Is this even possible in today’s modern classroom? In all of my years teaching, including my time as an ESL teacher travelling from classroom to classroom and school to school this was never a reality.

Today’s classroom is a complex mix of students with various needs.  Therefore differentiation is necessary.  Differentiation…the word that made me break out in a cold sweat of panic at the thought of planning separate tasks for all of the needs in my classroom.  That was until I realized that differentiation does not mean that the only way to differentiate is by planning multiple tasks for kids. (If you are looking for a more beginners guide to what differentiation is, try this blog post instead!)

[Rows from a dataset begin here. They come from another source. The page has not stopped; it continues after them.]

Computed values

crystal & symmetry & case & method & remark & result & experiment \\
\hline
CO2 & R-3m & - & OFR2 & - & average electron effective mass 0.77 m₀ & - \\
COTe & No. 160 & uniaxial strain ε = +2% along [11-20] & vdW-DF-cx & - & average volume per atom 28.1 A^3/atom & - \\
ordered Sn0.5Si0.5P & No. 122 & - & DFT (PBEsol) & - & DOS within ~0.2 eV of E_F 0.119 states/eV per atom & - \\
AlPt2Ti & No. 123 & - & DFT (PBEsol) & without LO-TO splitting & ω_max(Γ) 344 cm-1 & - \\
Au4TaMg3 & No. 123 & cell parameters taken from Mg3HfAu4 & HSE06 hybrid DFT & - & DOS within ~0.2 eV of E_F 0.387 states/eV per atom; shear modulus (VRH average) 34.19 GPa; modulus of elasticity (Hill average) 90.47 GPa; single-crystal elastic constant C11 100.3 GPa; single-crystal elastic constant C12 76.51 GPa; single-crystal elastic constant C13 74.51 GPa & - \\
C6H11NO2 & No. 33 & under an applied pressure of 4 GPa & r2SCAN meta-GGA & - & average electron effective mass 1.88 m₀ & - \\
PtBa2O2F2 & No. 139 & ε_biax = -3.6% in the (110) plane & MN15-L & - & calculated E_g 0.00 eV & - \\
cubic Hf3N4 & No. 220 & uniaxial strain ε = +1.2% along [111] & MGGAC & - & calculated direct gap E_g,dir 1.577 eV & unstrained Hf3N4 (cubic (c-Hf3N4), I-43d): band gap 1.8 eV \\
Co6MoTi & No. 187 & ε_biax = -1% in the (0001) plane & DFT (PBEsol) & - & average volume per atom 10.9 A^3/atom & - \\
Sn4Si9C & No. 8 & uniaxial strain ε = +0.8% along [001] & DFT (PBEsol) & - & ΔE vs. the undeformed cell 0.606 meV per atom; uniaxial stress (+ tensile, − compressive) 1.133 GPa & - \\
CsAsCl6 & No. 216 & cell parameters taken from CsVCl6 & r2SCAN meta-GGA & - & average electron effective mass 0.71 m₀ & - \\
S & No. 139 & - & optB88-vdW & - & DOS within ~0.2 eV of E_F 0.343 states/eV per atom; mean Fermi speed 8.385 10⁵ m/s & - \\
Ti2Mn2CSi2 & No. 139 & - & HSE06 hybrid DFT & doubtful & frequency of the lowest Γ-point optical mode (negative values denote imaginary frequencies) 165.7 cm-1 & - \\
VWNb2S8 & No. 25 & - & r2SCAN-L & doubtful & electron spin polarization in an energy window around E_F -27.36 % & - \\
MnSeSN3Cl2 & No. 2 & - & r2SCAN+rVV10 & doubtful & average electron effective mass 2.63 m₀ & - \\
Ba4Rh2AuZn & P-6m2 & - & r2SCAN meta-GGA & - & DOS within ~0.2 eV of E_F 0.775 states/eV per atom & - \\
SnGd3N & No. 221 & - & optPBE-vdW & - & net magnetic moment μ 4.21 μB per atom & - \\
C4H4Br2 & No. 2 & cell parameters taken from C4H4I2 & r2SCAN+D4 & doubtful & harmonic mean of the directional hole effective masses 4.127 m₀ & - \\
Nb2MnPd9 & P4/mmm & - & DFT (PBEsol) & - & average volume per atom 14.8 A^3/atom & - \\
Zn6PbTe7 & No. 160 & cell parameters taken from CdZn6Te7 & r2SCAN meta-GGA & - & avg. NN distance r_NN 2.639 Å; mean bond length between the Pb site and its 4 nearest neighbours 3.059 Å & - \\
Co3Ru2Si10 & No. 166 & - & MACE-MPA-0 (machine-learned potential) & - & E_f -0.39 eV atom⁻¹ & - \\
C6H4S4 & No. 14 & under an applied pressure of 6 GPa & mTASK & - & average electron effective mass 0.87 m₀ & - \\
monoclinic NbLaO4 & - & - & HISS & - & calculated E_g 6.08 eV & optical gap 4.35 eV (from a fit that allows for excitons, at an unstated temperature, by diffuse reflectance, on a powder) \\
Pd6In2B & No. 225 & - & DFT (PBEsol) & - & frequency of the lowest Γ-point optical mode (negative values denote imaginary frequencies) 61.90 cm-1 & - \\
AuEu & No. 63 & ε_biax = -1.6% in the (001) plane & r2SCAN meta-GGA & - & calculated E_g 0.00 eV & - \\
TiCu2N2 & No. 164 & - & RPA@r2SCAN & - & E_f -0.37 eV atom⁻¹ & - \\
KBrF2 & No. 166 & - & DFT (PBEsol) & - & frequency of the lowest Γ-point optical mode (negative values denote imaginary frequencies) 96.35 cm-1 & - \\
Mo2W & No. 2 & under an applied pressure of 5 GPa & EAM (force field) & - & average volume per atom 15.5 A^3/atom & - \\
SnCd4Se2Te3 & No. 166 & - & DFT (PBEsol) & doubtful & DOS within ~0.2 eV of E_F 0.255 states/eV per atom & - \\
ordered Sr0.25Ca0.75Ag & No. 156 & - & HISS & - & DOS within ~0.2 eV of E_F 0.473 states/eV per atom & - \\
Ba3Lu2S6 & I4/mmm & - & MACE-MPA-0 (machine-learned potential) & - & frequency of the lowest Γ-point optical mode (negative values denote imaginary frequencies) -39.51 cm-1 & - \\
VKCs2Br6 & No. 225 & ferromagnetic & mTASK & - & electron spin polarization in an energy window around E_F 99.99 %; maximum local spin moment 2.215 Bohr magnetons & - \\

Forget about Learning Styles…context is key

ok so this one was a hard pill to swallow in fact I have blogged about learning styles before.  As I learn I grow and my teaching transforms.  Watch this TED video here. There is no evidence that learning styles are true?  Auditory, Kinesthetic, Visual, learning styles are false…they don’t exist? Whoa!! Ok but really I think this is to help us understand and get away from black and white thinking of learning styles.  Sure people may have a preference but their ability to learn is not improved when it is presented in one way over another.  Therefore you can stop pretending that it does in the classroom.  Learning is tied to meaning.  Visual and Auditory memory skills may give some students an advantage in some tasks however many of the things that we ask students to do require that they remember concepts and therefore this needs to be presented in meaningful ways.  This might explain why my students remember the lesson year after year when I drew a strange (really bad) picture of a deer to demonstrate habitat destruction in the Dundas Valley due to overpopulation.  I have tied a concept to a silly memory.  It is the meaning and the memory, not the fact that I drew something and said something that is important.  The key here for differentiation is to make learning meaningful and in context.  Even our students with special education needs need our help to make these connections and concrete examples to help them remember.

Teach on a continuum

If learning is a like a school bus then everyone gets on and off the bus at different stops.  The path that that bus takes is the continuum of learning.  This concept serves me well in all aspects of the curriculum.  One lesson usually does not fit all so simply stop teaching so much.  Get students engaged in projects and something that they are interested in by allowing choice and interest to guide them.  Then spend your time conferencing and meeting with small groups of students.

Inquiry Based Learning

I have talked about this before but really if you are not doing this already then you need to.  Allowing students to do before teaching them how to do is so amazing.  Sometimes we don’t give kids enough credit.  Teaching grammar is boring (no really it is boring) especially if you teach it in separate kill and drill content that is not in context.  What is easier than teaching grammar and spelling through something that the students are struggling with in the first place.  Giving it a context is far more important.